“12 Angry Men” by Reginald Rose opens Thursday night in the Davenport Auditorium. The play centers on 12 unnamed jurors tasked with deciding the fate of a 19-year-old charged with murdering his father. The jurors struggle to reach a consensus on whether the defendant is guilty — such a ruling would call for the death penalty. The show’s director, Gabe Greenspan ’14, spoke with the News about his experience staging the play here at Yale.

Q: Why did you choose to stage this particular play?

A: I saw it when I was younger and I loved it, so there is that aspect of it. But it’s also such a challenge to do, because it’s set in real time. The storyline itself takes place over the course of an hour and a half and it’s 12 guys who are on stage when the lights go up and who don’t exit until the show ends. To explore how those 12 strangers could really live in this space together was something I was really curious to find out.

Q: What is the main theme that the play explores and how does this production present it?

A: The play takes place in the late 1950s so there is a lot of tension in race relations. Of the 12 actors, two of them are black, which is not specified in the script but that’s how we are staging it and it adds a whole new dimension to the play, since one of the other jurors is an outspoken racist. Our decision to present the play in this way makes the racial dimension that much more present and that much more hurtful.

Q: What are your thoughts on the title of the play? What are these men angry at and what causes them to be angry?

A: They are all angry for different reasons. On one side of the table, there is the righteous indignation in the question of whether they can really let a boy die. And on the other side is the question of how can one let a murderer go free. There are some characters who do not start out being as angry as others. Juror #9 is an older man, so because he has had more time on this earth and much less quick to get up in arms in the way that some of the others do. And we have also chosen to cast Juror #4 as a lawyer in our production, so he is much more reasonable and logical as opposed to emotion-driven. But anger is still the fuel that drives the play, and everyone eventually reaches that tipping point.

Q: Does the play have a clearly defined stance on the types of moral issues it discusses? 

A: No. It’s a very smartly written play, where every time they give you a piece of evidence that makes it seem like the kid is guilty, there’s a piece of evidence that suggests he is innocent. That kind of alternating is paralleled by what goes on in the jury room — every time they make a character look stupid, there is a moment a bit later where it seems like he’s the smartest guy in the room. And when the characters finally leave the room at the end, there are only one or two that feel like they have made the right moral choice, even if most of them felt that they made the right legal choice. It’s written so that the audience’s opinion goes back and forth like that.

Q: The entire show is set in the same room and none of the characters enter or leave until the end.
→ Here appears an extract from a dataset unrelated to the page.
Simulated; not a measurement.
{"series": "Core levels after adsorption of HCOOH on amorphous SiO₂", "what_changes": "how the surface is ended", "about": "These values are gathered from the members' own records, and the series may have further members that aren't given here. A pair of members is compared in the methods that have both. The methods disagree on it if two put it in opposite orders, each by more than any stated margin, and it's otherwise too close to tell if one is within that margin. Signs are counted likewise. A percentage is null where the mean size is within the margin. Agreement between methods doesn't show that they're right.", "quantities": [{"quantity": "O 1s binding energy from the clean face's vacuum level, in eV", "methods_and_checks": ["Plane-wave PAW DFT in VASP 6.6.1, as the difference of total energies with and without a core hole, corrected on a surface for the hole's periodic images. Each functional takes the same structure, which r²SCAN+rVV10 in our DFT code relaxed, mostly from a learned potential's proposal. Each element's binding energies are tied to one measured line, so the functionals' agreement on their size shows little, and it's their changes between members that test them. A member with unlike atoms of an element gives the sort that its note names. Outside metals each face has its own zero, its vacuum level, so a change of binding energy between faces includes that of their potentials, and spectra wouldn't show it as it stands. Members can differ in their site and coverage, and their own records have the known errors."], "members": [{"member": "amorphous SiO₂ with 4.1 OH per nm²", "note": "1s of O in HCOOH (which has no bond to the surface), bonded to H and C; its sort is unchecked against measurements", "r²SCAN": 540.07, "HSE06": 540.07, "PBEsol": 540.01}, {"member": "dried amorphous SiO₂, with strained, exposed Si and 1.4 free OH per nm²", "note": "1s of O in HCOOH, bonded to C, and to Si of the surface; its own record has a doubt; its sort is unchecked against measurements", "r²SCAN": 540.96, "HSE06": 541.02, "PBEsol": 540.91}], "agreement": {"margin": 0.1, "all methods": {"on_each_member's_sign": {"agree": 2, "disagree": 0}, "on_each_pair's_order": {"agree": 1, "disagree": 0}}, "HSE06 against r²SCAN": {"on_each_member's_sign": {"agree": 2, "disagree": 0}, "on_each_pair's_order": {"agree": 1, "disagree": 0}, "mean_difference": 0.03, "mean_absolute_difference_as_percent_of_the_mean_size": 0.0, "mean_absolute_difference_in_changes_between_members_as_percent_of_their_mean_size": 6.7}, "PBEsol against r²SCAN": {"on_each_member's_sign": {"agree": 2, "disagree": 0}, "on_each_pair's_order": {"agree": 1, "disagree": 0}, "mean_difference": -0.055, "mean_absolute_difference_as_percent_of_the_mean_size": 0.0, "mean_absolute_difference_in_changes_between_members_as_percent_of_their_mean_size": 1.1}}}, {"quantity": "shift of the named atom's line from the free molecule's, in eV", "methods_and_checks": ["Plane-wave PAW DFT in VASP 6.6.1, as the difference of total energies with and without a core hole, corrected on a surface for the hole's periodic images. Each functional takes the same structure, which r²SCAN+rVV10 in our DFT code relaxed, mostly from a learned potential's proposal. Each element's binding energies are tied to one measured line, so the functionals' agreement on their size shows little, and it's their changes between members that test them. A member with unlike atoms of an element gives the sort that its note names. Outside metals each face has its own zero, its vacuum level, so a change of binding energy between faces includes that of their potentials, and spectra wouldn't show it as it stands. Members can differ in their site and coverage, and their own records have the known errors."], "members": [{"member": "amorphous SiO₂ with 4.1 OH per nm²", "note": "1s of O in HCOOH (which has no bond to the surface), bonded to H and C; counted from free HCOOH's O bonded to H and C; its sort is unchecked against measurements", "r²SCAN": -0.69, "HSE06": -0.68, "PBEsol": -0.76}, {"member": "dried amorphous SiO₂, with strained, exposed Si and 1.4 free OH per nm²", "note": "1s of O in HCOOH, bonded to C, and to Si of the surface; counted from free HCOOH's O bonded to C; its own record has a doubt; its sort is unchecked against measurements", "r²SCAN": 2.08, "HSE06": 2.15, "PBEsol": 1.95}], "agreement": {"margin": 0.1, "all methods": {"on_each_member's_sign": {"agree": 2, "disagree": 0}, "on_each_pair's_order": {"agree": 1, "disagree": 0}}, "HSE06 against r²SCAN": {"on_each_member's_sign": {"agree": 2, "disagree": 0}, "on_each_pair's_order": {"agree": 1, "disagree": 0}, "mean_difference": 0.04, "mean_absolute_difference_as_percent_of_the_mean_size": 2.9, "mean_absolute_difference_in_changes_between_members_as_percent_of_their_mean_size": 2.2}, "PBEsol against r²SCAN": {"on_each_member's_sign": {"agree": 2, "disagree": 0}, "on_each_pair's_order": {"agree": 1, "disagree": 0}, "mean_difference": -0.1, "mean_absolute_difference_as_percent_of_the_mean_size": 7.2, "mean_absolute_difference_in_changes_between_members_as_percent_of_their_mean_size": 2.2}}}, {"quantity": "C 1s binding energy from the clean face's vacuum level, in eV", "methods_and_checks": ["Plane-wave PAW DFT in VASP 6.6.1, as the difference of total energies with and without a core hole, corrected on a surface for the hole's periodic images. Each functional takes the same structure, which r²SCAN+rVV10 in our DFT code relaxed, mostly from a learned potential's proposal. Each element's binding energies are tied to one measured line, so the functionals' agreement on their size shows little, and it's their changes between members that test them. A member with unlike atoms of an element gives the sort that its note names. Outside metals each face has its own zero, its vacuum level, so a change of binding energy between faces includes that of their potentials, and spectra wouldn't show it as it stands. Members can differ in their site and coverage, and their own records have the known errors."], "members": [{"member": "amorphous SiO₂ with 4.1 OH per nm²", "note": "1s of C in HCOOH (which has no bond to the surface), bonded to H and 2 O; its own record has a doubt; its sort is unchecked against measurements", "r²SCAN": 295.55, "HSE06": 295.8, "PBEsol": 295.33}, {"member": "dried amorphous SiO₂, with strained, exposed Si and 1.4 free OH per nm²", "note": "1s of C in HCOOH, bonded to H and 2 O; its own record has a doubt; its sort is unchecked against measurements", "r²SCAN": 296.57, "HSE06": 297.08, "PBEsol": 296.14}], "agreement": {"margin": 0.1, "all methods": {"on_each_member's_sign": {"agree": 2, "disagree": 0}, "on_each_pair's_order": {"agree": 1, "disagree": 0}}, "HSE06 against r²SCAN": {"on_each_member's_sign": {"agree": 2, "disagree": 0}, "on_each_pair's_order": {"agree": 1, "disagree": 0}, "mean_difference": 0.38, "mean_absolute_difference_as_percent_of_the_mean_size": 0.1, "mean_absolute_difference_in_changes_between_members_as_percent_of_their_mean_size": 25.5}, "PBEsol against r²SCAN": {"on_each_member's_sign": {"agree": 2, "disagree": 0}, "on_each_pair's_order": {"agree": 1, "disagree": 0}, "mean_difference": -0.325, "mean_absolute_difference_as_percent_of_the_mean_size": 0.1, "mean_absolute_difference_in_changes_between_members_as_percent_of_their_mean_size": 20.6}}}]}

"mean_absolute_difference_in_changes_between_members_as_percent_of_their_mean_size": 7.4}, "PBEsol against HSE06": {"on_each_member's_sign": {"agree": 9, "disagree": 2, "too_close_to_tell": 1}, "on_each_pair's_order": {"agree": 61, "disagree": 1, "too_close_to_tell": 4}, "mean_difference": -0.357, "mean_absolute_difference_as_percent_of_the_mean_size": 32.8, "mean_absolute_difference_in_changes_between_members_as_percent_of_their_mean_size": 13.2}}}, {"quantity": "the shift of the electron barrier at the nearer interface, scaled in proportion to 10¹⁴ defects per cm², in eV", "methods_and_checks": ["Plane-wave PAW DFT, with waves that fade out about a cutoff of 510 eV and end at 561, a shifted 2×2×1 k-mesh and 0.2 eV of Gaussian smearing, extrapolated to none. The meta-GGA r²SCAN relaxed all the atoms, and so did the screened hybrid HSE06 for a defect that was put over 3.5 Å into the oxide. The other values, with the meta-GGA LAK's and the GGA PBEsol's, are single points on r²SCAN's structures. Each functional's last run had a search for lower electronic states, and a free spin unless a note says otherwise. A hybrid gives the oxide the widest gap of these, and is the least suited to the metal. Against 10 measured barriers for electrons, in stacks with stoichiometric interfaces, HSE06 was 1.34 eV off on average (42% of their size), mostly too low. That failed our check, as it did no better between like cases than predicting no change. Against 8 measured barriers for electrons, in stacks with oxidised interfaces, HSE06 was 0.80 eV off on average (25% of their size), mostly too low. That failed our check, as it did no better between like cases than predicting no change. A defect's shift of the barrier had the measured sign in 9 of 9 cases in HSE06, as a median over sites, though 7 of those medians were under 0.1 eV. No formation energy or size of a shift was checked. The members also differ in their sites' own bonding. Each stack has its own density, of 6 to 11 × 10¹³ defects per cm², and no energy is corrected to a lone defect."], "members": [{"member": "Mo(110) with 5.6 more O per nm², on the oxide's (010) face, 3.3 Å inside the electrode from interface 1", "HSE06": 0.01, "LAK": 0.01, "r²SCAN": 0.0, "PBEsol": 0.0}, {"member": "Mo(110), on the oxide's (010) face, 3.4 Å inside the electrode from interface 1", "HSE06": 0.01, "LAK": 0.01, "r²SCAN": 0.01, "PBEsol": 0.01}, {"member": "Pt(111), on the oxide's (010) face, 2.9 Å inside the electrode from interface 1", "note": "The defect's forces on r²SCAN's structure reach 0.6 eV/Å in HSE06, so a relaxation of its own would lower that energy. With a free spin HSE06 makes a false magnet of this electrode (0.34 μB on its average atom), so its values here have no spin. With a free spin LAK makes a false magnet of this electrode (0.29 μB on its average atom), so its values here have no spin.", "HSE06": 0.03, "LAK": 0.03, "r²SCAN": 0.02, "PBEsol": 0.02}, {"member": "TaC(001), on the oxide's (001) face, 3.9 Å inside the electrode from interface 2", "note": "The electrode has drawn O outwards, so that the oxide's outer layers are rebuilt and have O vacancies of their own. A rebuilt form of this clean stack lies 0.32 eV lower in r²SCAN, and a defect can set that off. Its electron barriers there are 1.42 and 0.78 eV, against 0.58 and 0.68 in the form used here. This clean stack has a second form, with one O flipped, only 0.01 eV higher in r²SCAN. Its electron barrier at interface 1 is 0.85 eV, against 0.58 in the form used here, so a defect's shift there can turn on that flip, which most searches didn't try.", "HSE06": -0.01, "LAK": -0.01, "r²SCAN": -0.01, "PBEsol": 0.0}, {"member": "TaN(001), on the oxide's (001) face, 3.4 Å inside the electrode from interface 1", "note": "In r²SCAN the bonding also changed over 5 Å from the defect (Ta24–N46), which is particular to this model, and the bands' shifts include that dipole. The clean oxide has filled states of its own in its gap, 0.5 eV under the Fermi level in r²SCAN. The electrode has drawn O outwards, so that the oxide's outer layers are rebuilt and have O vacancies of their own. A rebuilt form of this clean stack lies 0.49 eV lower in r²SCAN, and a defect can set that off. Its electron barriers there are 0.41 and 0.38 eV, against 0.65 and 0.44 in the form used here.", "HSE06": -0.05, "LAK": -0.01, "r²SCAN": -0.01, "PBEsol": 0.0}, {"member": "TiN(001) with 3.7 more O per nm², on the oxide's (010) face, 2.3 Å inside the electrode from interface 1", "note": "In r²SCAN the added O has taken the site of N89, so the place and bonds given are an old site's. The atom in a new place is N89, 2.5 Å away and in the electrode's outer plane at interface 1. The barrier's shift is this form's, and not the defect's in general. In r²SCAN another form, in which no atom has left its site, is 0.51 eV higher, and at this cell's density shifts it by +0.04 eV instead of −0.16. This clean stack has a second structure of the same energy, which a defect can set off, and which raises the barrier by about 0.05 eV.", "HSE06": -0.16, "LAK": -0.17, "r²SCAN": -0.17, "PBEsol": -0.15}, {"member": "TiN(001) with 7.5 more O per nm², on the oxide's (010) face, 2.4 Å inside the electrode from interface 1", "note": "In r²SCAN the added O has taken the site of N90, so the place and bonds given are an old site's. The atom in a new place is N90, 2.8 Å away and in the electrode's outer plane at interface 1. In r²SCAN the bonding also changed over 5 Å from the defect (Ti111–O126), which is particular to this model, and the bands' shifts include that dipole.", "HSE06": 0.02, "LAK": 0.02, "r²SCAN": 0.02, "PBEsol": 0.02}, {"member": "TiN(001), on the oxide's (010) face, 2.3 Å inside the electrode from interface 1", "note": "In r²SCAN the added O has taken the site of N81, so the place and bonds given are an old site's. The atom in a new place is N81, 2.5 Å away and in the electrode's outer plane at interface 1. The barrier's shift is this form's, and not the defect's in general. In r²SCAN another form is 0.05 eV higher, and at this cell's density shifts it by −0.21 eV instead of −0.01. The clean oxide has filled states of its own in its gap, 0.6 eV under the Fermi level in r²SCAN. The electrode has drawn O outwards, so that the oxide's outer layers are rebuilt and have O vacancies of their own. A rebuilt form of this clean stack lies 1.84 eV lower in r²SCAN, and a defect can set that off. Its electron barriers there are 1.02 and 0.97 eV, against 0.77 and 0.79 in the form used here. Another, 0.99 eV under the form used here, has 1.27 and 0.89.", "HSE06": 0.0, "LAK": -0.01, "r²SCAN": -0.01, "PBEsol": -0.01}, {"member": "TiN(111), on the oxide's (001) face, 3.5 Å inside the electrode from interface 1", "note": "In r²SCAN the added O has taken the site of N75, so the place and bonds given are an old site's. The atom in a new place is N75, 3.0 Å away and 1.0 Å inside the electrode from interface 1. It's only metastable here: a relaxation in which the atom left this region gave a lower formation energy, of about −4.12 eV in r²SCAN. In PBEsol the oxide's inner atoms hold a little charge at the Fermi level, in the tails of the electrode's states or in states of their own. In HSE06 the spins of far atoms differ from the clean stack's, which adds noise to that energy.", "HSE06": 0.02, "LAK": 0.02, "r²SCAN": 0.02, "PBEsol": 0.02}, {"member": "Ti₃AlC(001), on the oxide's (001) face, 4.1 Å inside the electrode from interface 1", "note": "In PBEsol the oxide's inner atoms hold a little charge at the Fermi level, in the tails of the electrode's states or in states of their own. With a free spin HSE06 makes a false magnet of this electrode (0.12 μB on its average atom), so its values here have no spin.", "HSE06": -0.01, "LAK": -0.01, "r²SCAN": -0.01, "PBEsol": -0.01}, {"member": "W(110) with 5.6 more O per nm², on the oxide's (010) face, 3.5 Å inside the electrode from interface 1", "note": "In r²SCAN the bonding also changed over 5 Å from the defect (W69–O78), which is particular to this model, and the bands' shifts include that dipole.", "HSE06": 0.01, "LAK": 0.01, "r²SCAN": 0.0, "PBEsol": 0.0}, {"member": "W(110), on the oxide's (010) face, 2.5 Å inside the electrode from interface 1", "HSE06": 0.03, "LAK": 0.06, "r²SCAN": 0.03, "PBEsol": 0.03}], "agreement": {"margin": 0.02, "all methods": {"on_each_member's_sign": {"agree": 2, "disagree":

How does this production respond to the fact that there is not much physical change that takes place from the beginning to the end of the play?

A: The play is set so that in a relatively passive environment, there is a lot happening because two or three of these guys are quick to incite hostility and be worked up about what is being discussed. Act I even ends on a note of violence where one character has to be physically restrained from attacking another, and that atmosphere of violence exists throughout the play. Also, there are many moments of characters switching votes and the entire table goes up in arms in response. The way we stage the room is so that the table is split in half, which creates a natural division between the characters where even if people are just talking on opposite sides of the table, you experience an antagonistic feeling. The play is written so that the audience steadily goes up this emotional roller coaster, but if you interrupt that build-up, you lose the audience.

Q: This play has been adapted into films and has been produced on stage in many different forms. What are the differences you have noticed across various productions of this play and how did you decide on how you wanted to stage it?

A: We had two or three scripts floating around in the beginning — one was from the movie, one from the TV version of the play and one was from a stage adaptation. In our production, the kid on trial is 19, in another he is 16 and in another he is 18. Those differences create questions like ‘Is it OK to have a 16 year old face the death penalty?’ Also, the main protagonist of the play is Juror #8 and the main antagonist is Juror #3, so many other productions of the play tend to solely focus on those two characters and the others are perfunctory. In this production, we have spread everything out so that everyone makes important points at one time or another. There are other productions where it’s 12 angry jurors or 12 angry women. I’ve been asked why we are not doing this as a ‘12 women’ or mixed gender production, and it’s because the energy in the room when you have 12 testosterone-driven guys is unique and something that I haven’t see in a Yale production yet.